Tesla charging stations in Weifang, China. Photo: Zhang Peng/LightRocket via Getty Images
Teslas and other electric vehicles in China constantly send information about the precise location of cars to the government, AP's Erika Kinetz reports.
Why it matters: The data adds "to the rich kit of surveillance tools available to the Chinese government as President Xi Jinping steps up the use of technology to track Chinese citizens."
- "China has unleashed a war on dissent, marshalling big data and artificial intelligence to create a more perfect kind of policing, capable of predicting and eliminating perceived threats to the stability of the ruling Communist Party."
- "There is also concern about the precedent these rules set for sharing data from next-generation connected cars, which may soon transmit even more personal information."
"More than 200 manufacturers, including Tesla, Volkswagen, BMW, Daimler, Ford, General Motors, Nissan, Mitsubishi and U.S.-listed electric vehicle start-up NIO, transmit position information and dozens of other data points to [Chinese] government-backed monitoring centers."

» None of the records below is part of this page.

First-principles data

PET-MAD-S 1.6 (machine-learned potential) predicts that W incorporated on the Nb sublattice in Sr$_3$Nb$_4$O$_{12}$ (space group Im-3, cubic) (1 in 8) (remark: doubtful) has an energy of substitution of 2.27 eV.

r2SCAN gives Ni incorporated on the Rh sublattice in La$_7$Rh$_3$ (space group P6$_3$mc, hexagonal) (1 in 12) (remark: doubtful) an energy of substitution of 1.10 eV.

r²SCAN+SOC predicts that Hg incorporated on the Au sublattice (site 1 of 2) in La$_2$Au$_3$Ag (space group Fmmm, orthorhombic) (1 in 18) has a density of electronic states g(E) within roughly 0.4 eV on either side of the Fermi level of 0.694 states/eV per atom.

HSE06 gives Br incorporated on the O sublattice (4-fold site) in Zr$_3$GeO$_8$ (space group Fmm2, orthorhombic) (1 in 16) an energy of substitution of 6.84 eV.

BEEF-vdW gives a neutral Ni-on-Cr antisite in CrNi9Cu2 (space group P4/mmm) (48-atom cell) (remark: doubtful) a total magnetization of the cell of 19.94 μB.

SevenNet-0 (machine-learned potential) predicts that BaMn$_2$Bi$_2$(101) (space group I4/mmm, tetragonal) (12.9 Å film) (remark: not the ground state) has a γ$_{surf}$ of 0.34 J/m^2.

r²SCAN+SOC gives NaLuSe$_2$(11-20) (space group R-3m, rhombohedral) (4.0 Å film) an electron affinity of 2.77 eV.

PET-OMat-S (machine-learned potential) gives W$_4$B$_3$(010) (space group C2/m, monoclinic) (7.7 Å film) a γ$_{surf}$ of 3.42 J/m^2.

r2SCAN gives Ti$_4$FeNi(010) (space group Cmmm, orthorhombic) (14.3 Å film) (remark: doubtful) a work function Φ of 3.84 eV.

SOGGA predicts that LaRuRhSiP (space group C2) has a density of electronic states g(E) within roughly 0.4 eV on either side of the Fermi level of 0.452 states/eV per atom and a ΔH$_{mix}$ relative to LaRu$_2$SiP (I4mm) and LaRh$_2$SiP (I4mm) of -3.019 meV atom⁻¹.

MVS gives a (0001)-oriented slab of Pt$_2$AuSn$_4$ (about 9 Å thick (on the ordered crystal's own axes)) a work function Φ of 4.10 eV.

rVV10 predicts that HgTeSe2 (space group C2/m) has a volume of 28.8 Å^3/atom.

HISS gives Nb$_2$Co$_2$In(101) (space group P4/mbm, tetragonal) (7.0 Å film) (remark: doubtful: it includes the strain energy of another functional's geometry) a γ$_{surf}$ of 2.25 J/m^2.

MS2 predicts that the (10-10) surface of BaMg2FeH8 (space group P-3m1) (3.9 Å film) has a calculated band gap of 2.34 eV.

HSE06 gives InGa$_4$AlAs$_6$ (space group P3, trigonal) a calculated band gap of 1.18 eV.

PBEsol predicts that a neutral missing Bi atom in LaBiO$_3$ (space group R-3, rhombohedral) (30-atom cell, from the pure elements) has an E$_f$ of 4.05 eV.

r2SCAN gives BeCdHgS$_3$(11-20) (space group P3m1, trigonal) (3.9 Å film) an ionization energy of 6.34 eV.

r2SCAN gives TaSn2 (space group Fddd) a lattice parameter a of 5.668 Å, a b lattice parameter of 9.830 Å, a c lattice constant of 19.25 Å, a D$_{calc}$ of 10.36 g/cm³, a mean nearest-neighbor separation of 2.885 Å and a shortest interatomic distance of 2.838 Å. Measurements on it find a = 5.628, b = 9.801, c = 19.177 Å (diffraction, on the paper's own axes).

r²SCAN+rVV10 gives NbPt$_2$SeS$_2$Te$_3$ (space group Cm, monoclinic) a formation energy from the elements of -0.46 eV atom⁻¹.

r2SCAN gives a neutral missing N atom (site 2 of 3) in Zr$_3$Nb$_2$MoN$_6$ (space group P-6m2, hexagonal) (48-atom cell, from the pure elements) an E$_f$ of 3.27 eV.

r2SCAN predicts that Sc2InSi2 (space group P4/mbm) has a calculated band gap of 0.00 eV.

AM05 gives LaZrSi (space group P4/nmm) a density of electronic states g(E) within roughly 0.2 eV on either side of the Fermi level of 1.316 states/eV per atom.

r²SCAN+rVV10 predicts that a 2D form of TlF (thallium(I) fluoride) (space group Pbcm, orthorhombic) (2 layers) has a mean nearest-neighbor separation of 2.428 Å, a thickness d from the bottommost to the topmost atom of 9.368 Å and an average interlayer distance d of 6.163 Å.

HLE17 predicts that AgBGeO$_4$(100) (space group I-4, tetragonal) (4.9 Å film) has a calculated direct gap E$_g$,dir of 3.925 eV.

- "Generally, it happens without car owners’ knowledge."
The responses: "The automakers say they are merely complying with local laws, which apply only to alternative energy vehicles."
- "Chinese officials say the data is used for analytics to improve public safety, facilitate industrial development and infrastructure planning, and to prevent fraud in subsidy programs."
- "But other countries that are major markets for electronic vehicles — the United States, Japan, across Europe — do not collect this kind of real-time data."